Centralia City Manager Rob Hill received the alliance’s Staff Award for his work promoting city growth.
“I’m a firm believer that if we listen, God will always put us where he wants us to be. I feel truly blessed to be here and I look out in this room and I know so many people here and have worked with so many of you, and the future is so bright for us,” Hill said. “We’ve worked together on numerous projects. People really don’t understand what a city manager does. Part of it, yeah, you have to run a city day-to-day and all that silliness, but, more than anything you’re a facilitator.”
Aside from the awards, former alliance chair Ben Kostick passed the gavel to the alliance’s new chair, Luke Moerke of Exodus Engineering.

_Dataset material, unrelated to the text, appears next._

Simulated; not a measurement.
{"formula": "RbNa2MnI6", "space_group": "P1", "property": "orbital make-up of the electronic states", "method": {"name": "r²SCAN+U+rVV10 (U = 1.7 eV on Mn), with Löwdin's projections of the states", "program": "our DFT code", "known_error": "In our tests on eleven compounds of Cr to Ni, VASP's U, which acts on other orbitals than our DFT code's, gave the d states 1 to 9 points more of the valence edge, in one made the lowest empty state another band's, and moved the d states' centre up by up to 0.4 eV and the anion's p down by up to 0.6 in the five where those were compared, while another choice of orbitals often changes a share by 10 to 60% of itself."}, "notes": ["Our DFT code projects the states on free atoms' orbitals, made orthogonal by Löwdin's method, and our own script averages over energy, so counts and shares are approximate.", "A shell's centre is the mean energy of the middle 80% of its filled states, over all its element's atoms, and its marks are the means around their 10% and 90% points. Its count includes its share of the bonds, so a formally empty shell has one too.", "Energies are from the Fermi level, and states are counted down to −12 eV, or −17 for Rb 4p and I 5p. A shell may have gaps between its marks, so its centre is a mean and needn't be a level. Weight in a distant band can pull a mark far out, and the centre too.", "The U lowers the filled states of the shell that it acts on and raises the empty ones, so these figures depend on its size.", "Densities of states are of both spins, and are converged to about 5%, except beside narrow peaks and in dips. Those at the Fermi level are averaged over about 0.1 eV, so beside a steep edge they take in its tail.", "The empty d shell of Rb isn't projected on, though those of Ca, Sr and Ba are. So the other atoms' figures take in part of that weight, and can read up to about a fifth higher than they would beside one of those three.", "The rest of the states lies in shells that aren't named, such as most elements' outer s, or in no orbital, as between the atoms. Most metals' empty p shells aren't projected on, so their neighbours' counts and shares take in part of that weight.", "These states are calculated without spin–orbit coupling, which would split I 5p and Rb 4p.", "The remaining notes are on the crystal's structure and ground state.", "r²SCAN+U+rVV10 can choose the wrong magnetic order, or give one to a crystal that really has none."], "caution": "The crystal's structure or ground state is in some doubt; see the notes after the results.", "structure": {"cell": {"a": 7.523, "b": 7.757, "c": 7.79, "alpha": 68.86, "beta": 68.56, "gamma": 74.14}, "sites": [["Rb", "1a", 0, 0, 0], ["Na", "1a", 0.2367, 0.1904, 0.3341], ["Na", "1a", 0.6201, 0.6582, 0.9399], ["Mn", "1a", 0.1597, 0.6098, 0.621], ["I", "1a", 0.0242, 0.5047, 0.024], ["I", "1a", 0.3986, 0.8161, 0.6248], ["I", "1a", 0.4656, 0.4319, 0.3871], ["I", "1a", 0.4963, 0.05, 0.9951], ["I", "1a", 0.9095, 0.4147, 0.6179], ["I", "1a", 0.915, 0.9369, 0.5053]], "relaxed_in": "r²SCAN+U+rVV10 (U = 1.7 eV on Mn)", "starting_structure": "a calculated one from the Alexandria database"}, "values": {"filled_shells": {"Rb 4p": {"electrons_per_atom": 6.0, "centre_eV": -10.11, "lower_mark_eV": -10.2, "upper_mark_eV": -10.0}, "Mn 3d": {"electrons_per_atom": 5.3, "centre_eV": -4.15, "lower_mark_eV": -4.4, "upper_mark_eV": -2.0}, "I 5p": {"electrons_per_atom": 5.5, "centre_eV": -1.45, "lower_mark_eV": -3.0, "upper_mark_eV": -0.4}}, "states_at_the_fermi_level_per_eV_per_atom": 0.052, "mean_states_per_eV_per_atom_in_ranges_from_the_fermi_level": {"−1.5 to 0 eV": 1.26, "−0.3 to 0 eV": 0.7, "0 to 0.3 eV": 0.094, "0 to 1.5 eV": 0.067}, "shares_at_the_fermi_level_percent": {"I 5p": 95, "Mn 3d": 4, "the rest": 2}, "states_at_the_fermi_level_per_eV_per_atom_of_its_element": {"Mn 3d": 0.02, "I 5p": 0.082}}, "ground_state": {"method": "r²SCAN+U+rVV10", "program": "our DFT code", "energy_above_hull_meV_per_atom": 112, "magnetic_order": "ferromagnetic", "kind_of_order_is_decided_in_this_method": false}, "notes_on_the_results": {"notes": ["Within 1.5 eV of the Fermi level the density of states, per eV and atom and averaged over about 0.1 eV, is highest (1.69) at −0.55 eV. It stays above half of that from −2.78 to −0.18 eV, which reaches beyond those 1.5 eV. Within 1.5 eV of the Fermi level it is lowest (0.000) at the upper end of that range.", "The remaining notes are on the crystal's structure and ground state.", "The magnetic order is undecided, since the lowest states are too close to rank with confidence.", "The gap depends on the order: in r²SCAN+U+rVV10 and on the same k-points, another state, with opposed spins and no net moment, has a gap of 0.24 eV.", "The electrons with a U may settle in several states, and this is the lowest that a search found in this cell.", "The crystal comes out as a metal with its U, which suits insulators: a U favours moments, and an order of charges or orbitals that would open a gap can be missed.", "Spin–orbit coupling takes the ground state's density of states at the Fermi level from 0.05 to 0.12 per eV per atom."]}, "run_times": {"this_property": ["Our DFT code, r²SCAN+U+rVV10 single point with density of states (10 atoms, 5×5×5 k-mesh, 900-point k-mesh for the density of states, spin-polarised): 10 min on 16 vCPUs (Intel Xeon)."]}}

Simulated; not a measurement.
{"series": "The (20-23)[1-210] symmetric tilt boundary in hcp crystals", "what_changes": "the crystal", "about": "These values are gathered from the members' own records, and the series may have further members that aren't given here. A pair of members is compared in the methods that have both. The methods disagree on it if two put it in opposite orders, each by more than any stated margin, and it's otherwise too close to tell if one is within that margin. Signs are counted likewise. A percentage is null where the mean size is within the margin. Agreement between methods doesn't show that they're right.", "quantities": [{"quantity": "the boundary's energy, in J/m²", "methods_and_checks": [{"for": ["Co"], "about": "DFT at 0 K in the DFT code, on the lowest form that a search with potentials found, but for any that was set aside. The parted faces keep the boundary's repeat, with no larger reconstruction, and may keep part of the boundary. This sort missed its lab check, of clean boundaries in metals. The median of three of our higher-energy boundaries stood for a polycrystal. The energies were measured hot, and ours are at 0 K. Works of separation are unchecked."}, {"for": ["Hf", "Os", "Re", "Ru", "Ti", "Zr"], "about": "DFT at 0 K in the DFT code, on the lowest form that a search with potentials found, but for any that was set aside. r²SCAN relaxed it, and PBEsol and RPBE are single points, scaled to their own bulk volumes. The parted faces keep the boundary's repeat, with no larger reconstruction, and may keep part of the boundary. This sort missed its lab check, of clean boundaries in metals. The median of three of our higher-energy boundaries stood for a polycrystal. The energies were measured hot, and ours are at 0 K. Works of separation are unchecked."}], "members": [{"member": "Co", "note": "In our bulk runs r²SCAN alone puts fcc cobalt below hcp, by 41 meV an atom, where the other three methods put it 12 to 21 above, so r²SCAN favours any fcc-like stacking here."}, {"member": "Hf", "r²SCAN": 0.799, "PBEsol": 0.742, "RPBE": 0.727}, {"member": "Os", "r²SCAN": 2.248, "PBEsol": 2.369, "RPBE": 2.082}, {"member": "Re", "r²SCAN": 1.491, "PBEsol": 1.619, "RPBE": 1.433}, {"member": "Ru", "r²SCAN": 1.743, "PBEsol": 1.888, "RPBE": 1.607}, {"member": "Ti", "note": "In our r²SCAN single points the ω phase lies about 15 meV an atom below hcp, so an ω-like core would be favoured.", "r²SCAN": 0.677, "PBEsol": 0.635, "RPBE": 0.626}, {"member": "Zr", "note": "In our r²SCAN single points the ω phase lies about 15 meV an atom below hcp, so an ω-like core would be favoured. With all its atoms free, the cleaved cell's thin grains or its second boundary changed, and r²SCAN's work of separation was 2.66 J/m². So the half of it around that boundary was held, which can leave the work a few per cent high. The grains are distorted even in their middles (an atom's neighbours lie up to 0.13 Å from their places), so the two boundaries interact. In our tests that often left such an energy a few per cent too low, and at most 15%.", "r²SCAN": 0.572, "PBEsol": 0.504, "RPBE": 0.526}]}, {"quantity": "the work of separation, in J/m²", "methods_and_checks": [{"for": ["Co"], "about": "DFT at 0 K in the DFT code, on the lowest form that a search with potentials found, but for any that was set aside. The parted faces keep the boundary's repeat, with no larger reconstruction, and may keep part of the boundary. This sort missed its lab check, of clean boundaries in metals. The median of three of our higher-energy boundaries stood for a polycrystal. The energies were measured hot, and ours are at 0 K. Works of separation are unchecked."}, {"for": ["Hf", "Os", "Re", "Ru", "Ti", "Zr"], "about": "DFT at 0 K in the DFT code, on the lowest form that a search with potentials found, but for any that was set aside. r²SCAN relaxed it, and PBEsol and RPBE are single points, scaled to their own bulk volumes. The parted faces keep the boundary's repeat, with no larger reconstruction, and may keep part of the boundary. This sort missed its lab check, of clean boundaries in metals. The median of three of our higher-energy boundaries stood for a polycrystal. The energies were measured hot, and ours are at 0 K. Works of separation are unchecked."}], "members": [{"member": "Co", "note": "In our bulk runs r²SCAN alone puts fcc cobalt below hcp, by 41 meV an atom, where the other three methods put it 12 to 21 above, so r²SCAN favours any fcc-like stacking here."}, {"member": "Hf", "r²SCAN": 3.27, "PBEsol": 3.34, "RPBE": 2.77}, {"member": "Os", "r²SCAN": 5.71, "PBEsol": 5.96, "RPBE": 4.86}, {"member": "Re", "r²SCAN": 5.82, "PBEsol": 6.08, "RPBE": 5.06}, {"member": "Ru", "r²SCAN": 4.91, "PBEsol": 5.22, "RPBE": 4.08}, {"member": "Ti", "note": "In our r²SCAN single points the ω phase lies about 15 meV an atom below hcp, so an ω-like core would be favoured.", "r²SCAN": 3.26, "PBEsol": 3.7, "RPBE": 2.97}, {"member": "Zr", "note": "In our r²SCAN single points the ω phase lies about 15 meV an atom below hcp, so an ω-like core would be favoured. With all its atoms free, the cleaved cell's thin grains or its second boundary changed, and r²SCAN's work of separation was 2.66 J/m². So the half of it around that boundary was held, which can leave the work a few per cent high. The grains are distorted even in their middles (an atom's neighbours lie up to 0.13 Å from their places), so the two boundaries interact. In our tests that often left such an energy a few per cent too low, and at most 15%.", "r²SCAN": 2.98, "PBEsol": 3.15, "RPBE": 2.58}]}, {"quantity": "the excess volume, in Å³/Å²", "methods_and_checks": [{"for": ["Co"], "about": "DFT at 0 K in the DFT code, on the lowest form that a search with potentials found, but for any that was set aside. The parted faces keep the boundary's repeat, with no larger reconstruction, and may keep part of the boundary. This sort missed its lab check, of clean boundaries in metals. The median of three of our higher-energy boundaries stood for a polycrystal. The energies were measured hot, and ours are at 0 K. Works of separation are unchecked."}, {"for": ["Hf", "Os", "Re", "Ru", "Ti", "Zr"], "about": "DFT at 0 K in the DFT code, on the lowest form that a search with potentials found, but for any that was set aside. r²SCAN relaxed it, and PBEsol and RPBE are single points, scaled to their own bulk volumes. The parted faces keep the boundary's repeat, with no larger reconstruction, and may keep part of the boundary. This sort missed its lab check, of clean boundaries in metals. The median of three of our higher-energy boundaries stood for a polycrystal. The energies were measured hot, and ours are at 0 K. Works of separation are unchecked."}], "members": [{"member": "Co", "note": "In our bulk runs r²SCAN alone puts fcc cobalt below hcp, by 41 meV an atom, where the other three methods put it 12 to 21 above, so r²SCAN favours any fcc-like stacking here."}, {"member": "Hf", "r²SCAN": 0.09}, {"member": "Os", "r²SCAN": 0.31}, {"member": "Re", "r²SCAN": 0.18}, {"member": "Ru", "r²SCAN": 0.27}, {"member": "Ti", "note": "In our r²SCAN single points the ω phase lies about 15 meV an atom below hcp, so an ω-like core would be favoured.", "r²SCAN": 0.05}, {"member": "Zr", "note": "In our r²SCAN single points the ω phase lies about 15 meV an atom below hcp, so an ω-like core would be favoured. With all its atoms free, the cleaved cell's thin grains or its second boundary changed, and r²SCAN's work of separation was 2.66 J/m². So the half of it around that boundary was held, which can leave the work a few per cent high. The grains are distorted even in their middles (an atom's neighbours lie up to 0.13 Å from their places), so the two boundaries interact. In our tests that often left such an energy a few per cent too low, and at most 15%.", "r²SCAN": 0.04}]}]}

The banquet’s keynote speech was delivered by Brandi Kruse, a former reporter for Fox 13 Seattle who writes and produces her own podcast, unDivided, which is available wherever you get podcasts.
Kruse spoke about the divide she sees in politics and how it has not only hindered policies promoting growth but actively degraded society’s ability to function.
She called out the duopoly in politics and pointed out how it’s preventing politicians in opposing parties from coming together to work for the people, as well as the growth of appeasement culture and catering to small, vocal minority groups. Kruse talked about how many of the problems politicians are failing to address right now are problems that could be solved by improving economic vitality, a goal of the alliance.
“It means showing businesses you care about more than just business. You care about their safety. You care about the safety of their employees. You care about the quality of their child’s education. You care about the ability of their workforce to afford a place to live. You care about how much they have to spend on gas to get to work. You care about everything from parks to potholes. It’s because you know that improving someone’s quality of life improves our overall economic vitality,” Kruse said. “Unfortunately, too few in government seem to understand that concept.”